The Gallery: Data Visualization of a Timeline of Taste

The Popularity of Vanilla vs. Rosewater

Starting Tuesday night, I’m teaching a three-part course on Historic Gastronomy at the Brookyln Brainery. It’s going to involve a lot of history, a lot of nerdery, and a lot of eating.  You can read the full course description and sign up here (new spots were recently opened for students due to high demand; at the time of the writing, there were three spots left.  Sign up here.)

My first class is called A Timeline of Taste; we’re going to explore the history of American food through flavor: we’ll travel from 1796-1950, making a pit stop every 50 years to explore the tastes of a particular time. Participants will smell and sample the spices, fruits, extracts, and other ingredients that defined the flavors of different time periods. We’ll discuss why each of these flavors were popular and how they were used in day to day cooking.

Many ingredients have a flash point that sends them soaring in popularity, pushing other tastes out of vogue: an increase in production, a decrease in cost, a popular recipe, etc.  As I was researching the histories of American ingredients, like rosewater, vanilla, curry and ketchup, I realized the results would be a really cool data visualization project.  I wanted to see  a timeline of when ingredients were the most popular.

A quick and dirty way to do this is through Google Ngram Viewer, one of the coolest toys on the web.  Google says:  “When you enter phrases into the Google Books Ngram Viewer, it displays a graph showing how those phrases have occurred in a corpus of books.”

I plugged  in search terms, I was astounded by the visualization of the results.  You could often see the exact historical moment an ingredient became popular.

For example, from about 1750-1840, rose water was the primary flavoring for cakes and other confections in the United State.  While today we associate it with Middle Eastern cuisine, for English colonists it was used as a cheap alternative to vanilla. Vanilla was only grown in Mexico because its pollination was very closely linked to a certain species of Mexican bee.  In 1841, a twelve year old slave discovers how to hand pollinate vanilla flowers.  Vanilla cultivation is moved outside of Mexico and the product became much cheaper.

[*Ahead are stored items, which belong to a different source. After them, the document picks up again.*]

{"formula": "K₂SnS₂", "sg": "P2₁/c", "xc": "ML-DFT-HSE06", "electronic contribution to the dielectric constant": 4.3}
ML-r²SCAN with hybrid band edges gives the In0.6Si0.4O1.46N0.16/GaN interface (remark: a learned potential made the glass; this method failed a lab check) an electron barrier of -0.22 eV. ML-HSE06+D3 predicts that a neutral S vacancy in SrMgS2 (R-3m) (S-rich) has a defect formation energy of 4.99 eV.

## non-crystalline Se-S (22 at.% S, balance Se)
ML-r²SCAN+rVV10 results
remark: a learned potential made the glass
energy of formation from the elements: 0.10 eV/atom

## non-crystalline Si18.1B16.2La3.4O55.4N6.8
ML-r²SCAN+rVV10 results
remark: a learned potential made the glass
energy of formation from the elements: -2.63 eV/atom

Look at the chart above: rose water is more or as popular as vanilla until 1841.  Then vanilla takes off while rosewater flat lines.

A few more fun charts are below.  We’ll be talking about these ingredients, and so much more, at the Brooklyn Brainery Tuesday night.

Nutmeg, Mace, Cinnamon, and Clove

Curry Powder, Soy Sauce, Chili Powder

Mayonnaise, Mustard, Tomato (ketchup was originally not made from tomatoes)


8 thoughts on “The Gallery: Data Visualization of a Timeline of Taste

  1. Uh oh, all that I do all day is make and look at graphs, my analytical mind is excited by your astonishing graphical format!

    Any thoughts on why there’s that spike in the 1780s for nutmeg, mace, cinnamon and clove?

  2. Here’s what I think: the data is based on the percentage of books from a given year, so i think the spike in the 1780s, along with the subsequent dip in the following years, has to do with the amount of cookbooks being published. The first cookbook by an american author was published in 1796; before that, there were a couple English cookbooks printed in America. So if 30 books were published in American in 1780, and one of them is a cookbook that mentions all of those spices, that’s a pretty high ratio.

    I should have actually trimmed the data a little bit, and just started at 1796. After that point, there was an explosion in food writing, that allow for more relevant data.

    And there’s more accurate ways to do this whole thing; but it is interesting how the number of times something is mentioned in writing reflects the culinary trends of each era.

  3. I was wonderign what the dip accross the board in the early 1960’s about?

  4. Does the 1780 spike maybe also have to do with the lifting of British trade restrictions (and taxes) on goods- all those smugglers going legitimate?

    • I don’t think so–because most of the spices don’t become more popular, and more affordable until the 1850s. I really think it’s just an anomaly in the data.